The fear of early elections is haunting India right now. Among others, several corporate leaders have been voicing the worry that political instability will harm investment and economic growth. We feel these fears are overblown.
There are two types of political instability. First, there is the type you see in failed states such as Sudan or near-failed states such as Pakistan, where governments lose control in the face of violence and chaos. Second, there is the political change that comes when one government replaces another within the same democratic political system. What India may experience in the coming months is the second variant, in case the Left continues its shrill campaign against the Manmohan Singh government or if Sonia Gandhi independently decides to push for a mid-term election.
Should we really worry about it? No, we shouldn’t.
As democracies mature and economies develop, rules become (as they should) more important than the whims of individual leaders. That provides companies with the sort of stability they need to take long-term investment decisions. If this were not the case, we would have seen corporate investments drop as elections approached. Would we have seen huge investments in projects with payback periods stretching to more than 10 years if companies were not sure of the direction of long-term economic governance in India? The fact that no such thing happens is proof that investments and growth are not linked to politics.

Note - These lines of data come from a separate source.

Simulation summary

r²SCAN run on strontium hafnium nitride SrHfN2 [P4/nmm] finished: calculated electronic band gap = 1.98 eV
r²SCAN run on β-MgPd3 (111) finished: electron work function = 4.60 eV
Within LDA, Sr4SeSTe2 [Pmm2] is found to have a mh* (harmonic average over directions) of 0.385 m₀.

Within r²SCAN+rVV10, the AbA-CaC-AbA polytype of 3-layer WS2 (site letters run upward, cations lowercase and anions uppercase, doped between two symmetric gate electrodes, Fermi statistics at 300 K, nuclei fixed) (remark: not checked against measurements; rough if the carriers fill a light pocket) is found to have a Fermi level minus the valence band maximum with 3×10¹³ holes per cm² of -94 meV, a Fermi level minus the valence band maximum with 1×10¹³ holes per cm² of -21 meV, a Fermi level minus the valence band maximum with 0.3×10¹³ holes per cm² of 22 meV, a Fermi level minus the conduction band minimum with 0.3×10¹³ electrons per cm² of -68 meV, a Fermi level minus the conduction band minimum with 1×10¹³ electrons per cm² of -52 meV and a Fermi level minus the conduction band minimum with 3×10¹³ electrons per cm² of -3 meV.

True, there will be changes in the pace of reform under different governments. The current government has done far less than expected as far as promoting economic reforms goes, when compared to its predecessor. The next group in the driver’s seat will either step on the accelerator or the brakes. It is also possible that the Congress may win more seats in the next election and give Manmohan Singh or his successor a free hand.

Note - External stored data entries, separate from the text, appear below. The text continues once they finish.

Simulation summary

At the r²SCAN+rVV10 level, the AlTiTe (0 0 1) surface (P4/nmm, tetragonal) shows a work function of 4.66 eV.
At the DFT (r2SCAN) level, the (1-21) surface of Mg2HfZr3N6 (P-1) shows a work function of 2.20 eV.
At the DFT (r2SCAN) level, the MnFeCo₂ (3 3 1) surface (Fm3̄m, cubic) shows a work function of 4.32 eV.
According to DFT (r2SCAN), the (01-12) surface of Ti2NbC3 (P-3m1) has a work function of 3.93 eV.
According to r²SCAN+rVV10, the (001) surface of In4Bi3 (P21/m) has a work function of 4.44 eV.
At the DFT (r2SCAN) level, the ScTaN₂ (101̄0) surface (P6₃/mmc, hexagonal) shows a work function of 3.36 eV.
According to DFT (r2SCAN), the (321) surface of Mo4RuSi3 (I4/mcm) has a work function of 4.48 eV.
At the r²SCAN+rVV10 level, the AcIn₃ (101̄1) surface (P6₃/mmc, hexagonal) shows a work function of 3.86 eV.
At the DFT (r2SCAN) level, the (01-18) surface of NbW3 (R-3m) shows a work function of 4.69 eV.
According to r²SCAN+rVV10, the Sr₃Ge₂P₂ (0 0 1) surface (P2₁/m, monoclinic) has a work function of 2.41 eV.
According to r²SCAN+rVV10, the Sr₂AuTe (1 1 1) surface (Cmcm, orthorhombic) has a work function of 2.69 eV.
At the DFT (r2SCAN) level, the (331) surface of Sr6CBi2 (Fm-3m) shows a work function of 2.76 eV.
According to DFT (r2SCAN), the Nb₃BN (011̄2) surface (R3̄, rhombohedral) has a work function of 3.62 eV.
At the r²SCAN+rVV10 level, the PtAuTe₄ (0001) surface (P3̄m1, trigonal) shows a work function of 4.74 eV.
According to DFT (r2SCAN), the (001) surface of Sc2ZrNb2Sn2H8 (P4/mmm) has a work function of 4.87 eV.
At the DFT (r2SCAN) level, the V₂Mo₃ (112̄6) surface (R3̄m, rhombohedral) shows a work function of 3.93 eV.
According to DFT (r2SCAN), the CdSnP₈ (1̄ 1 1) surface (P1̄, triclinic) has a work function of 5.02 eV.
At the r²SCAN+rVV10 level, the PdV₂Se₆ (4 0 1̄) surface (C2/m, monoclinic) shows a work function of 5.44 eV.
At the DFT (PBEsol) level, the Tm₅Pb₃Ge (0001) surface (P6₃/mcm, hexagonal) shows a work function of 3.25 eV.
According to DFT (PBEsol), the Pd₃Pb₂Sb (101̄0) surface (P6₃/mmc, hexagonal) has a work function of 4.24 eV.
According to r²SCAN+rVV10, the TcTeSe (1 0 0) surface (F4̄3m, cubic) has a work function of 4.78 eV.
At the DFT (r2SCAN) level, the NbGaSi (0 1 0) surface (Fdd2, orthorhombic) shows a work function of 3.76 eV.
According to DFT (r2SCAN), the PdBi (101̄2) surface (P6₃/mmc, hexagonal) has a work function of 4.45 eV.
According to DFT (r2SCAN), the (001) surface of NaZnSb (P4/nmm) has a work function of 2.79 eV.
According to DFT (r2SCAN), the (10-18) surface of V3MoN4 (P63/mmc) has a work function of 3.68 eV.
According to r²SCAN+rVV10, the Hf₂Te₃ (21̄1̄6) surface (R3̄, rhombohedral) has a work function of 3.94 eV.
At the DFT (r2SCAN) level, the YZn₂Ga (1 5 0) surface (Cmcm, orthorhombic) shows a work function of 4.04 eV.
According to DFT (r2SCAN), the (112) surface of Hf2Al5Si (P-4m2) has a work function of 4.11 eV.
At the DFT (r2SCAN) level, the Fe₂Ni (1 0 3) surface (I4/mmm, tetragonal) shows a work function of 4.71 eV.
At the DFT (r2SCAN) level, the (111) surface of Pt2Ga (Fm-3m) shows a work function of 5.24 eV.
According to r²SCAN+rVV10, the (110) surface of half-Heusler TaCoSn (F-43m) (no spin) has a work function of 4.61 eV.
According to DFT (r2SCAN), the (110) surface of TiNb (Cmmm) has a work function of 3.99 eV.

But all this is a matter of detail. The bigger issue is that there is an overarching consensus about how India’s economy should be managed.
This is partly because we have moved from a dependence on individuals to a dependence on institutions, both domestic as well as global. Consider a few examples. Fiscal reform is now bound by the requirements of the Fiscal Responsibility and Budget Management Act.

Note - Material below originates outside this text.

evGW@r2SCAN gives monoclinic Li2Tl2STe3 [C2, no. 5] a calculated smallest direct gap of 1.661 eV. PBE0-1/3 gives orthorhombic KNa2ZnH5 [Immm, no. 71] a calculated smallest direct gap of 4.279 eV. DFT-PBEsol predicts that Mg2HgZn2Se5 [R3m] has a calculated smallest direct gap of 0.531 eV. HISS predicts that monoclinic ordered InP0.5Sb0.5 [Cm, no. 8] has a calculated smallest direct gap of 0.890 eV and a hole mass (harmonic mean over directions) of 0.132 m_e. DFT (LDA) gives cubic Rb3AsSe4 [I-43m, no. 217] a calculated smallest direct gap of 1.082 eV. hybrid DFT (HSE06) gives tetragonal InGa2Al2As5 [I-4m2, no. 119] (uniaxial strain ∥ [110]: +3%) a calculated smallest direct gap of 1.268 eV, an energy relative to the unstrained cell of 5.273 meV/atom and a uniaxial stress, positive in tension of 2.414 GPa. SOGGA11-X gives Pb4S2SeTe [R3m] a calculated smallest direct gap of 2.130 eV. GW (G0W0@HSE06) predicts that KLa2NbO6 [C2/m] (+1.5% biaxial strain in the (010) plane) has a calculated smallest direct gap of 5.824 eV.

Trade policy is within the rules agreed upon in the WTO. Quasi-independent regulators oversee individual sectors such as telecom and ports. Developments such as these have helped ensure that the Indian economy is no longer a hostage of politics, at least not to the extent it once was.
Political stability is overrated, unless we are talking about economic chaos and the collapse of civil society in failed states. In India, it is perhaps no coincidence that the years when governments have had crushing majorities in the Parliament have also been the ones when economic progress has been minimal. The Indira Gandhi years saw leaden political stability, combined with institutional decline and anaemic economic growth.
It was only after rapid changes of political power in the states in the 1980s and the rise of coalition politics at the Centre in the 1990s that political power declined and economic power became more important in India.
There is no sign right now that this is being reversed, which is why the fear that mid-term elections are a threat to economic growth is exaggerated.
Remember: The two countries that now face a complete breakdown in their economies have been “politically stable”—the insane dictatorship of Robert Mugabe in Zimbabwe and the hereditary communist monarchy in North Korea. Perhaps Prakash Karat and his comrades can tell us more about them.